With four weeks to go in the semester classes are in full-gear and my workload is continuing to increase, so I have had ample opportunities to change my everyday behaviors and work towards my goal of going paperless. This has been more challenging than I expected. Although I am enjoying getting to use my iPad everyday to do readings for my classes, I’ve found it’s taking me longer to finish readings. For example, last week it took me over an hour to complete the McShane reading when it should’ve only taken me half that time because it was a relatively short reading. I had to keep going back and re-reading sections because I was having a hard time staying focused because I wasn’t physically putting my finger on the page and manually flipping it. I was also having a difficult time getting used to annotating the reading using the Adobe app I downloaded. The highlighter wasn’t working exactly as I wanted because as I traced my finger along the sentences I wanted highlighted, the highlighter would jump and highlight the next line that I didn’t necessarily want highlighted. I also haven’t quite figured out how to take notes in the margins. However, the hardest part of this challenge has been organizing my notes for the readings when studying for quizzes. I usually like to have “finished studying” and “need to study” piles when reviewing readings, and using digital copies doesn’t allow me to do this. I know this is going to be very difficult over the next week while studying for the next exam.

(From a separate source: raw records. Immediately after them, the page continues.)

{"compound": "PdNi3Ti2Si2", "space_group": "Pmm2", "method": "DFT-PBE", "mean density of states in a window of roughly ±0.2 eV centred on EF [states/eV per atom]": 0.559}
{"compound": "ErGa2", "space_group": "P6/mmm", "system": "-0.5% isotropic strain within the (10-10) plane", "method": "DFT (LDA)", "mean density of states in a window of roughly ±0.2 eV centred on EF [states/eV per atom]": 4.553, "mean Fermi speed [10⁵ m/s]": 0.664, "near-EF spin polarization [%]": -89.43, "largest atomic spin magnetic moment [μB]": 2.417}
{"compound": "HfZrV2Si4", "space_group": "Pmm2", "system": "in the HfZrTi2Si4 lattice", "method": "DFT-PBE", "mean density of states in a window of roughly ±0.2 eV centred on EF [states/eV per atom]": 0.536}
{"compound": "Hf3Ge2", "space_group": "P4/mbm", "method": "optB88-vdW", "mean density of states in a window of roughly ±0.2 eV centred on EF [states/eV per atom]": 0.710}
{"compound": "Pd2Ni2SiGe3", "space_group": "Pm", "system": "uniaxial strain ε = +1.5% along [100]", "method": "DFT-r2SCAN", "mean density of states in a window of roughly ±0.2 eV centred on EF [states/eV per atom]": 0.344, "E(ε) − E(0) [meV per atom]": 1.726, "longitudinal stress in uniaxial tension (+) or compression (−) [GPa]": 2.313}
{"compound": "Cs2AuAlI6", "space_group": "P4/mmm", "method": "DFT-PBEsol", "mean density of states in a window of roughly ±0.2 eV centred on EF [states/eV per atom]": 0.106}
{"compound": "NiSi", "space_group": "Pmmn", "system": "at 8 GPa", "method": "vdW-DF-cx", "mean density of states in a window of roughly ±0.2 eV centred on EF [states/eV per atom]": 0.273, "mean Fermi speed [10⁵ m/s]": 5.850}
{"compound": "lanthanum dialuminide (LaAl2)", "space_group": "P6/mmm", "method": "SCAN", "mean density of states in a window of roughly ±0.2 eV centred on EF [states/eV per atom]": 0.515, "mean Fermi speed [10⁵ m/s]": 5.127}
{"compound": "cubic Heusler Mn3Ga", "system": "-1% isotropic strain within the (001) plane", "method": "DFT-PBE", "remark": "not the ground state; doubtful", "mean density of states in a window of roughly ±0.2 eV centred on EF [states/eV per atom]": 1.076, "near-EF spin polarization [%]": -23.69}
{"compound": "IrPd2Au3", "space_group": "C2/m", "system": "-2.4% isotropic strain within the (100) plane", "method": "BLYP", "mean density of states in a window of roughly ±0.2 eV centred on EF [states/eV per atom]": 0.919, "mean in-plane stress (negative in compression) [GPa]": -3.736}
{"compound": "TiW", "space_group": "Pm-3m", "system": "+2.4% [111] uniaxial strain, lateral dimensions fixed", "method": "RPBE", "mean density of states in a window of roughly ±0.2 eV centred on EF [states/eV per atom]": 1.777, "mean Fermi speed [10⁵ m/s]": 4.196, "E(ε) − E(0) [meV per atom]": 6.796, "longitudinal stress in uniaxial tension (+) or compression (−) [GPa]": 5.843}
{"compound": "BiSc2InN4", "space_group": "P4/mmm", "system": "+2% (001) biaxial strain, out-of-plane dimension fixed", "method": "DFT-PBEsol", "mean density of states in a window of roughly ±0.2 eV centred on EF [states/eV per atom]": 0.132, "E(ε) − E(0) [meV per atom]": 11.81, "mean in-plane stress (negative in compression) [GPa]": 7.389}
{"compound": "Ag6O2ClI", "space_group": "P4/mmm", "method": "DFT-PBE", "remark": "doubtful", "mean density of states in a window of roughly ±0.2 eV centred on EF [states/eV per atom]": 0.098}
{"compound": "zirconium monosulfide (ZrS)", "space_group": "P63/mmc", "method": "DFT-PBEsol", "mean density of states in a window of roughly ±0.2 eV centred on EF [states/eV per atom]": 0.391, "mean Fermi speed [10⁵ m/s]": 3.831}
{"compound": "InBSb2", "space_group": "P-4m2", "method": "revPBE", "remark": "doubtful", "mean density of states in a window of roughly ±0.2 eV centred on EF [states/eV per atom]": 0.129}
{"compound": "hexagonal nickel(II) sulfide", "method": "PW91", "mean density of states in a window of roughly ±0.2 eV centred on EF [states/eV per atom]": 0.622, "mean Fermi speed [10⁵ m/s]": 3.649}
{"compound": "La2WS6", "space_group": "R-3", "method": "rSCAN", "remark": "doubtful", "mean density of states in a window of roughly ±0.2 eV centred on EF [states/eV per atom]": 0.093}
{"compound": "Ti6BiSb", "space_group": "P-6m2", "method": "DFT (LDA)", "mean density of states in a window of roughly ±0.2 eV centred on EF [states/eV per atom]": 1.517}
{"compound": "Ni3Ag3Sn2", "space_group": "Pmm2", "method": "DFT-r2SCAN", "mean density of states in a window of roughly ±0.2 eV centred on EF [states/eV per atom]": 0.560}
{"compound": "TiCoGa5", "space_group": "P4/mmm", "system": "+1% uniaxial strain along [001]", "method": "rev-vdW-DF2", "mean density of states in a window of roughly ±0.2 eV centred on EF [states/eV per atom]": 0.409, "E(ε) − E(0) [meV per atom]": 0.152, "longitudinal stress in uniaxial tension (+) or compression (−) [GPa]": 1.310}
{"compound": "Mo4Al2CN", "space_group": "P-3m1", "method": "MS2", "mean density of states in a window of roughly ±0.2 eV centred on EF [states/eV per atom]": 0.817}
{"compound": "RuNiAl2", "space_group": "P4/mmm", "system": "+2% isotropic strain within the (110) plane", "method": "rSCAN", "mean density of states in a window of roughly ±0.2 eV centred on EF [states/eV per atom]": 0.338, "mean Fermi speed [10⁵ m/s]": 5.430}
{"compound": "trigonal barium disilicide", "system": "shear strain of +1.5% between the [11-20] and [0001] directions", "method": "PBE+D3", "mean density of states in a window of roughly ±0.2 eV centred on EF [states/eV per atom]": 0.264, "E(ε) − E(0) [meV per atom]": 0.892, "τ_shear [GPa]": 0.748}
{"compound": "MoReSe4", "space_group": "P-6m2", "system": "on the lattice of MoReS4", "method": "rev-vdW-DF2", "mean density of states in a window of roughly ±0.2 eV centred on EF [states/eV per atom]": 0.461}
{"compound": "vanadium diselenide (VSe2)", "space_group": "P-3m1", "method": "PBE+D3(BJ)", "mean density of states in a window of roughly ±0.2 eV centred on EF [states/eV per atom]": 0.708, "mean Fermi speed [10⁵ m/s]": 3.230, "near-EF spin polarization [%]": 0.27, "largest atomic spin magnetic moment [μB]": 0.355, "direction-averaged Drude plasma frequency [eV]": 3.504, "ab-plane unscreened plasma frequency [eV]": 3.963}
{"compound": "EuZn2CSe", "space_group": "P3m1", "system": "-2% isotropic strain within the (0001) plane", "method": "DFT-PBE", "remark": "doubtful", "mean density of states in a window of roughly ±0.2 eV centred on EF [states/eV per atom]": 0.340, "near-EF spin polarization [%]": 96.98}
{"compound": "PbTi4C3Ge2", "space_group": "R3m", "system": "at 6 GPa", "method": "r²SCAN+rVV10", "mean density of states in a window of roughly ±0.2 eV centred on EF [states/eV per atom]": 0.369}
{"compound": "In2PSb", "space_group": "C222", "system": "in the In2AsSb lattice", "method": "DFT-PBEsol", "mean density of states in a window of roughly ±0.2 eV centred on EF [states/eV per atom]": 0.442, "mean Fermi speed [10⁵ m/s]": 8.866}
{"compound": "Zr2InS3", "space_group": "P-3m1", "method": "DFT (LDA)", "mean density of states in a window of roughly ±0.2 eV centred on EF [states/eV per atom]": 0.479}
{"compound": "CuSnO2", "system": "ultrathin sheet, both in-plane lattice constants changed by +2.25%", "method": "DFT (LDA)", "remark": "doubtful: the average over energy may be far from the value at the Fermi level itself, and can even change the other way", "mean density of states in a window of roughly ±0.2 eV centred on EF [states/eV per atom]": 0.328}
{"compound": "VSnS2Se2", "space_group": "P-3m1", "method": "PBE+D3(BJ)", "mean density of states in a window of roughly ±0.2 eV centred on EF [states/eV per atom]": 0.568, "near-EF spin polarization [%]": 67.87, "largest atomic spin magnetic moment [μB]": 1.286}
{"compound": "Y2CO", "space_group": "R-3m", "method": "DFT-PBEsol", "remark": "doubtful", "mean density of states in a window of roughly ±0.2 eV centred on EF [states/eV per atom]": 0.127}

I am enjoying having smaller folders to carry around that are not packed full of readings and only contain printouts that were given out in class. My now thinner folders are serving as reminders of my quest to live more sustainably and making me feel good about it. I have started to think about other things I can do to reduce my paper use, and while researching this, I came across an initiative that Yale University has put in place in attempt to go paperless. The top link below describes how 500 sheets of paper uses 6% of a tree and how there are many “hidden costs” associated with paper use that are mainly linked to printing, both of which have served as Yale’s motivations for going paperless. Yale has set a goal to reduce paper use by 10% over the next 3 years and has created a website where members of the community can go to get ideas about what they can do to reduce their paper use (the second link posted below).
Participating in the challenge thus far has made me realize how dependent we are on paper and how difficult it is to break habits. But I am also realizing that the benefits of going paperless will outweigh the work it takes break these habits. I hope that others can realize this too and share my joy of having thinner folders.